I hope to obtain a approximated distribution function from list, counting exsiting times of each element. Is there any package can achieve this?
In mathematica, function SmoothKernelDistribution (in Wolfram document, it is done by linear interpolation) could do this. For example:

data = RandomVariate[NormalDistribution[], 10^3];
Table[Plot[f[\[ScriptCapitalD], x], {x, -4, 4},PlotLabel -> f], {f, {PDF, CDF}}]


I have tried kde and pdf in KernelDensity, but the result is not as good as mathematica.

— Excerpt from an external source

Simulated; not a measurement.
{"series": "The resistivity of vacancies in conductors for wiring (those whose own defects typically add over 60 µΩ·cm per at.%)", "what_changes": "the conductor, and the site in a compound", "about": "These values are gathered from the members' own records, and the series may have further members that aren't given here. A pair of members is compared in the methods that have both. The methods disagree on it if two put it in opposite orders, each by more than any stated margin, and it's otherwise too close to tell if one is within that margin. Signs are counted likewise. A percentage is null where the mean size is within the margin. Agreement between methods doesn't show that they're right.", "quantities": [{"quantity": "the added resistivity in the dilute limit, in µΩ·cm per at.%, as a mean over directions", "methods_and_checks": ["The cold residual resistivity of a lone relaxed defect, by plane-wave PAW DFT, with no spin–orbit coupling. This method passed its lab check on elemental metals. The main method differed from the measured residual resistivities of 67 solutes and vacancies, in 12 elemental metals, by 30% on average, where our limit for passing is 35%. The 6 vacancies were off by a factor of 1.6 on average (5 too high), and the 12 solutes in cobalt by a factor of 1.6 on average (11 too low). The worst was a magnetic solute, too low by a factor of 4.9 in r²SCAN, but within a quarter in three other functionals. The main method differed from 6 less certain values, among them Ru's only two, by a factor of 2.3 on average. We found no measurement for Rh, Ir or a compound."], "members": [{"member": "CoSi: a vacancy on the Co site", "note": "Defects add very much in this crystal, as they do in semimetals. The value is only the slope at vanishing concentration, with the pure, cold crystal's Fermi level. A whole at.% would shift and blur the bands, and may add far less, as it may at room temperature.", "r²SCAN": 143.0, "PBEsol": 123.0, "RPBE": 127.0, "LAK": 176.0}, {"member": "CoSi: a vacancy on the Si site", "note": "Defects add very much in this crystal, as they do in semimetals. The value is only the slope at vanishing concentration, with the pure, cold crystal's Fermi level. A whole at.% would shift and blur the bands, and may add far less, as it may at room temperature. The small cell's value is 35% higher, so the large one's may not have converged. It has a moment only in r²SCAN, and r²SCAN tends to overstate metals' moments. In r²SCAN the program warns that the defect's disturbance fills the supercell.", "r²SCAN": 1110.0, "PBEsol": 2070.0, "RPBE": 2070.0}, {"member": "MoSi2: a vacancy on the Mo site", "note": "Defects add very much in this crystal, as they do in semimetals. The value is only the slope at vanishing concentration, with the pure, cold crystal's Fermi level. A whole at.% would shift and blur the bands, and may add far less, as it may at room temperature.", "r²SCAN": 82.2, "PBEsol": 89.4, "RPBE": 86.7, "LAK": 75.3}, {"member": "MoSi2: a vacancy on the Si site", "note": "Defects add very much in this crystal, as they do in semimetals. The value is only the slope at vanishing concentration, with the pure, cold crystal's Fermi level. A whole at.% would shift and blur the bands, and may add far less, as it may at room temperature. The small cell's value is 70% higher, so the large one's may not have converged. Its r²SCAN energy of formation is about 0.4 eV lower than in the small cell, and so may not have converged. In r²SCAN, PBEsol, RPBE and LAK the program warns that the defect's disturbance fills the supercell.", "r²SCAN": 233.0, "PBEsol": 174.0, "RPBE": 193.0, "LAK": 322.0}, {"member": "Al3Nb: a vacancy on the Al site 2b", "note": "Defects add very much in this crystal, as they do in semimetals. The value is only the slope at vanishing concentration, with the pure, cold crystal's Fermi level. A whole at.% would shift and blur the bands, and may add far less, as it may at room temperature. The small cell's value is 17% higher, so the large one's may not have converged.", "r²SCAN": 163.0, "PBEsol": 129.0, "RPBE": 132.0, "LAK": 191.0}, {"member": "Al3Nb: a vacancy on the Al site 4d", "note": "Defects add very much in this crystal, as they do in semimetals. The value is only the slope at vanishing concentration, with the pure, cold crystal's Fermi level. A whole at.% would shift and blur the bands, and may add far less, as it may at room temperature. The small cell's value is 20% higher, so the large one's may not have converged.", "r²SCAN": 136.0, "PBEsol": 110.0, "RPBE": 108.0, "LAK": 155.0}, {"member": "Al3Nb: a vacancy on the Nb site", "note": "Defects add very much in this crystal, as they do in semimetals. The value is only the slope at vanishing concentration, with the pure, cold crystal's Fermi level. A whole at.% would shift and blur the bands, and may add far less, as it may at room temperature.", "r²SCAN": 101.0, "PBEsol": 94.8, "RPBE": 105.0, "LAK": 119.0}, {"member": "IrSi: a vacancy on the Ir site", "note": "Defects add very much in this crystal, as they do in semimetals. The value is only the slope at vanishing concentration, with the pure, cold crystal's Fermi level. A whole at.% would shift and blur the bands, and may add far less, as it may at room temperature. Even the large cell's outer half moves by 0.04 Å (rms), where under 0.01 is usual, so the defect's resistivity and energy may depend on the cell. In r²SCAN, PBEsol, RPBE and LAK the program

And I hope not only for normal distribution, but for any unknown type of distribution approximated by interpolation.

KernelDensity.jl should be using basically the exact same defaults as the defaults in that Mathematica function. I would be surprised if the results were noticeably any different for samples of that size (1000+ points).

1 Like

This is my code in Julia. I even generate more points.

using Distributions,KernelDensity,Plots
x = rand(Normal(), 100000)
f1 = kde(x);

I think your plot has too few points for your liking (you are only plotting on the 21 integers from -10 to 10).

E.g. it does not look that bad:

julia> using Distributions, KernelDensity, Plots

julia> f1 = kde(randn(10^3));

julia> x1 = range(-4,stop=4,length=1000)

julia> y1 = pdf.(Ref(f1),x1);

julia> plot(x1,y1)

Produces this:


A few ideas:

  1. Load the StatsPlots package and use the density function.
  2. Generate more points:
    plot(-10:.01:10, x -> pdf(f1, x))
  3. I don’t know what your goal is, but you might also consider fitting a parametric distribution to your data. Something like:
    d = fit(Normal, x)
1 Like

You are right. I hope to fit a distribution from data. In this simple example, it works for normal distribution. I need a general fit for any type of data.